Skip to content

FiftyOne Computer Vision Model Evaluation Tips and Tricks – Feb 03, 2023

Welcome to our weekly FiftyOne tips and tricks blog where we give practical pointers for using FiftyOne on topics inspired by discussions in the open source community. This week we’ll cover model evaluation.

Wait, what’s FiftyOne?

FiftyOne is an open source machine learning toolset that enables data science teams to improve the performance of their computer vision models by helping them curate high quality datasets, evaluate models, find mistakes, visualize embeddings, and get to production faster.

FiftyOne quick overview gif

Ok, let’s dive into this week’s tips and tricks!

A primer on model evaluations

FiftyOne provides a variety of builtin methods for evaluating your model predictions, including regressions, classifications, detections, polygons, instance and semantic segmentations, on both image and video datasets.

When you evaluate a model in FiftyOne, you get access to the standard aggregate metrics such as classification reports, confusion matrices, and PR curves for your model. In addition, FiftyOne can also record fine-grained statistics like accuracy and false positive counts at the sample-level, which you can leverage via dataset views and the FiftyOne App to interactively explore the strengths and weaknesses of your models on individual data samples.

FiftyOne’s model evaluation methods are conveniently exposed as methods on all Dataset and DatasetView objects, which means that you can evaluate entire datasets or specific views into them via the same syntax.

Continue reading for some tips and tricks to help you master evaluations in FiftyOne!

-*-*-

» **Goal of the exercise**:
Using the FiftyOne model evaluation text, explain in one or two sentences why the same syntax works for evaluating entire datasets and specific views into them.

-*-*-

| formula | symmetry | functional | remark | result |
|---|---|---|---|---|
| orthorhombic La3Hf2Ga4Ni5Bi6 | #25 | ML-DFT (r2SCAN) | - | plasma frequency 2.5 eV |
| triclinic Ca4Ti4O11 | #1 | ML-hybrid DFT (HSE06) | - | estimated E_gap 1.0 eV |
| amorphous Al64Sc30S6 oxide | - | ML-DFT (r2SCAN) | a learned potential made the glass | formation energy -3.3 eV atom⁻¹ |
| Pm-3m SrTiO3(100) on I-42d CuInSe2(110), fit 2 | - | ML-r2SCAN+rVV10 | this method failed a lab check | work of separation W_sep 0.7 J/m^2 |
According to ML-r2SCAN+D4, the (110) surface of W2S5I2 [C2/c] has an E_vac − E_VBM of 5.75 eV.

Predictions of a model fitted to DFT for materials that may not exist

compound; symmetry; case; theory; remark; result
Ti12In3GaB16; R-3m; -; ML-DFT-r2SCAN; -; free-carrier plasma frequency 2.98 eV
Gd3SbS3; C2/m; (10-1) surface; ML-DFT-r2SCAN; -; surface energy γ 0.56 J m-2
film of RhGe on BAs(001); -; -; ML-r2SCAN with HSE06 band edges; this method failed a lab check; n-type barrier height 1.43 eV
W(110) deposited on Ga₂O₃(011̄2) (corundum structure); -; -; ML-r2SCAN+rVV10; this method failed a lab check; separation work 2.49 J m-2
Al₆ZnNa₂O₁₁; C2/c; -; ML-DFT-r2SCAN; -; bulk modulus B 145 GPa
BiGd₉O₁₅; P1̄; -; ML-DFT-r2SCAN; -; r2SCAN-calculated ε_inf 4.32
SnTi₁₀Sb₆; P3̄1m; (213̄0) slab; ML-DFT-r2SCAN; -; WF 4.17 eV
PaSc; R-3m; (0001) surface; ML-r2SCAN+rVV10; -; surface energy γ 1.64 J m-2
Zr₂BaSe₄; Cmcm; -; ML-r2SCAN+rVV10; -; estimated bandgap energy 0.00 eV
a-SiO₂/a-HfO₂ heterostructure with a ternary oxide interlayer of 75 cation% Tb and 25 cation% Po; -; -; ML-DFT-r2SCAN; "a learned potential made the glass; this method failed a lab check; the HfO2 is largely crystalline"; threshold voltage shift ΔVth -0.698 V
K2Zn(H2P2O7)2·2H2O; P-1; Al on Zn's site; ML-DD-RSH-CAM; further charges may be stable; (+1/0) CTL above the VBM 8.48 eV
amorphous Ta0.8In0.2O1.67N0.42 on GaN; -; -; ML-r2SCAN with hybrid band edges; "a learned potential made the glass; this method failed a lab check"; ΔEc (insulator minus the semiconductor) 0.65 eV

# Approximate values from a learned model for known or invented materials (not simulated directly)

ML-r2SCAN+rVV10 with HSE06 band edges predicts that a lead selenide (110)/trigonal lanthanum oxide (0001) heterostructure has a valence band offset (film relative to the substrate) of 2.05 eV.
ML-r2SCAN+rVV10 with HSE06 band edges predicts that an yttrium chromite (100)/RuGe (100) heterostructure has a valence band offset (film relative to the substrate) of -2.26 eV.
ML-r2SCAN+rVV10 with HSE06 band edges predicts that a hexagonal cadmium selenide (11-20)/Ba2BiSbO6 (01-12) heterostructure has a valence band offset (film relative to the substrate) of -0.11 eV.
ML-r2SCAN+rVV10 with HSE06 band edges gives Pmc21 ScAlN2(100) [wurtzite (11-20)] on R-3m Bi2GeTe4(0001) a valence band offset (film relative to the substrate) of -0.27 eV.
ML-r2SCAN+rVV10 with HSE06 band edges predicts that a thulium oxyiodide (001)/hexagonal molybdenum disulfide (0001) heterostructure (remark: 4f levels left out) has a valence band offset (film relative to the substrate) of -0.95 eV.
ML-r2SCAN+rVV10 with HSE06 band edges gives P63/mmc InGaO3(0001) on Pnna GeAsSe(001) a valence band offset (film relative to the substrate) of -1.87 eV.
ML-r2SCAN+rVV10 with HSE06 band edges gives a Sr3P2O8 (0001)/Ca4P2O (001) heterostructure a valence band offset (film relative to the substrate) of -3.75 eV.
ML-r2SCAN+rVV10 with HSE06 band edges gives Cmcm SnSe(010) on I41/a BaWO4(001) a valence band offset (film relative to the substrate) of 3.89 eV.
Estimates, from a fitted model

compound | ML-estimated thermal conductivity [W/(m K)]
Ag3 S8 V4: 1.1
Ca1 La1 Mg1 Nb1 O6: 2.2
Sc0.36Al0.64N: 12
F4 Ir1: 3.3
Co1 Pb2: 16
B2 Co1: 40
Li2I: 11
KGaTe2: 1.3
CuCr0.14Sn1.86S4: 1.2
Al2 Cu1 Se4: 2.4
F1 Rb3 Te1: 0.8
Hg0.4Cd0.6Te: 1.0
Te0.89Se0.11 (P3121): 1.5
Si0.9Ag0.1O: 4.9
B1 Mg1 Ni1: 38
Ta1 Ti3: 13
Al1 Mo4 O8: 6.5
Cu2 Ho5 Mn2: 2.5
Cl7 Cs1 Tl2: 0.49
Cu1 O3 S1: 1.9
Fe2 Sb1: 7.0
Zr0.86Ti0.14CoSb: 11
Ho2 Pb1 Se1 Te3: 0.8
Cs1 O8 S2 Tm1: 1.8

formula; symmetry; system; method; remark; result
Pd₃Ga₄Nd₆Sr₃O₂₁; P1̄, triclinic; -; ML-HSE; -; ε_∞ 4.53
amorphous TiO₂–TeO₂–Y₂O₃ (64.9 mol% TiO₂, 32 mol% TeO₂, 3.1 mol% Y₂O₃); -; -; ML-r²SCAN; a learned potential made the glass; ε_s 25.8
Ba2Ga3Sn2; C2/m; -; ML-r²SCAN; -; ħω_p 3.36 eV
GeWO5; I-4; Ga on Ge's site; ML-DD-RSH-CAM; further charges may be stable; acceptor ionization energy (-/0) 1.81 eV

Neural-network predictions for real and hypothetical materials (not simulated directly)

With ML-r2SCAN+rVV10, we obtain for a (1 0 1)-oriented surface of Hf<sub>3</sub>Sr<sub>2</sub>S<sub>8</sub> [C2/m] a valence band maximum below the vacuum level of 6.0 eV.

Calculations on the (10-1) surface of CuMoO4 [P-1] with ML-r2SCAN+U yield a valence band maximum below the vacuum level of 7.6 eV.

Calculations on a (1 0 -2)-oriented surface of Na<sub>4</sub>GeTeSe<sub>3</sub> [P2<sub>1</sub>] with ML-r2SCAN+rVV10 yield a valence band maximum below the vacuum level of 4.6 eV.

Calculations on a (0 0 1)-oriented surface of C<sub>18</sub>H<sub>28</sub>CoN<sub>6</sub>O<sub>12</sub> [P-1] with ML-r2SCAN+rVV10 yield a valence band maximum below the vacuum level of 4.7 eV.

With ML-r2SCAN meta-GGA, we obtain for the (010) surface of AsNdO4 [C2/c] (remark: 4f levels left out) a valence band maximum below the vacuum level of 7.5 eV.

With ML-r2SCAN meta-GGA, we obtain for a (0 1 0)-oriented surface of ZrHf<sub>3</sub>Po<sub>2</sub>N<sub>4</sub> [Cmcm] a valence band maximum below the vacuum level of 4.8 eV.

With ML-r2SCAN meta-GGA, we obtain for a (1 0 0)-oriented surface of VNaK<sub>2</sub>O<sub>4</sub> [C2/m] a valence band maximum below the vacuum level of 4.5 eV.

With ML-r2SCAN+rVV10, we obtain for the (110) surface of MgGeSO6 [P42nm] a valence band maximum below the vacuum level of 7.8 eV.

With ML-DFT (PBEsol), we obtain for a (0 0 1)-oriented surface of Al<sub>5</sub>GaBa<sub>4</sub>SeO<sub>16</sub> [I-4m2] a valence band maximum below the vacuum level of 4.6 eV.

With ML-r2SCAN meta-GGA, we obtain for a (1 1 0)-oriented surface of CuBC<sub>4</sub>N<sub>4</sub> (copper(I) tetracyanoborate) [P-43m] a valence band maximum below the vacuum level of 7.3 eV.

With ML-r2SCAN meta-GGA, we obtain for the (100) surface of BaB4O7 [Pnma] a valence band maximum below the vacuum level of 5.4 eV.

With ML-r2SCAN meta-GGA, we obtain for the (0001) surface of Sr3P6O6N8 [P-3] a valence band maximum below the vacuum level of 4.3 eV.

Calculations on a (1 1 1)-oriented surface of Cs<sub>2</sub>CI [Pbam] with ML-r2SCAN meta-GGA yield a valence band maximum below the vacuum level of 3.8 eV.

With ML-r2SCAN meta-GGA, we obtain for the (10-11) surface of KInW2O8 [P-3m1] a valence band maximum below the vacuum level of 7.3 eV.

With ML-r2SCAN+rVV10, we obtain for a (1 0 0)-oriented surface of Pb<sub>9</sub>O<sub>4</sub>Br<sub>10</sub> [P4/n] a valence band maximum below the vacuum level of 6.6 eV.

Calculations on a (2 0 1)-oriented surface of Ta<sub>3</sub>TlO<sub>8</sub> [Cmmm] with ML-r2SCAN+rVV10 yield a valence band maximum below the vacuum level of 6.8 eV.

With ML-r2SCAN+U+rVV10, we obtain for a (11-20)-oriented surface of RhNi<sub>3</sub>Y<sub>3</sub>Ca<sub>9</sub>O<sub>18</sub> [P-31m] a valence band maximum below the vacuum level of 3.6 eV.

Calculations on a (1 1 2)-oriented surface of La<sub>2</sub>S·5H<sub>2</sub>O [Cmcm] with ML-r2SCAN+rVV10 yield a valence band maximum below the vacuum level of 5.2 eV.

With ML-r2SCAN meta-GGA, we obtain for a (0 1 0)-oriented surface of YSbO<sub>4</sub> [C2/c] a valence band maximum below the vacuum level of 7.9 eV.

With ML-r2SCAN meta-GGA, we obtain for the (0001) surface of Rb2U(PO4)2 [P-3] a valence band maximum below the vacuum level of 2.8 eV.

With ML-r2SCAN meta-GGA, we obtain for a (1 0 0)-oriented surface of ReTi<sub>3</sub>O<sub>8</sub> [P2/m] a valence band maximum below the vacuum level of 5.8 eV.

Calculations on a (10-10)-oriented surface of Ca(OH)Cl (calcium hydroxide chloride) [P6<sub>3</sub>mc] with ML-r2SCAN meta-GGA yield a valence band maximum below the vacuum level of 7.1 eV.

Calculations on the (001) surface of Ba5Au2O8 [I4/mmm] with ML-r2SCAN+rVV10 yield a valence band maximum below the vacuum level of 3.2 eV.

With ML-r2SCAN+rVV10, we obtain for a (11-20)-oriented surface of BeCd<sub>4</sub>Te<sub>5</sub> [R3m] a valence band maximum below the vacuum level of 5.5 eV.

orthorhombic In2Bi6B2S15 (space group Cmce, orthorhombic), S_In, growth conditions giving the lowest defect formation energy by ML-r2SCAN with HSE06 band edges (remark: further charges may be stable) => formation energy with Fermi level in mid gap 1.05 eV
CaF2(111)/SrIn2P2(0001) by ML-r2SCAN+rVV10 (remark: this method failed a lab check) => work of separation 0.40 J/m²
LaScO3/BaTiO3 interface, (001) orientation, at the in-plane lattice constant of SrTiO3 by an ML model of a dielectric-dependent hybrid+SOC (remark: this method failed a lab check) => electron barrier from the first layer into the second -2.86 eV
Nb2Se(001)/Mg4Ta2O9(0001) contact by ML-r2SCAN+rVV10 with HSE06 band edges (remark: this method failed a lab check) => electron barrier 2.34 eV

-*-*-

» **Written solution**:
The model evaluation methods are exposed as methods on all Dataset and DatasetView objects. This means that entire datasets and specific views into them can be evaluated via the same syntax.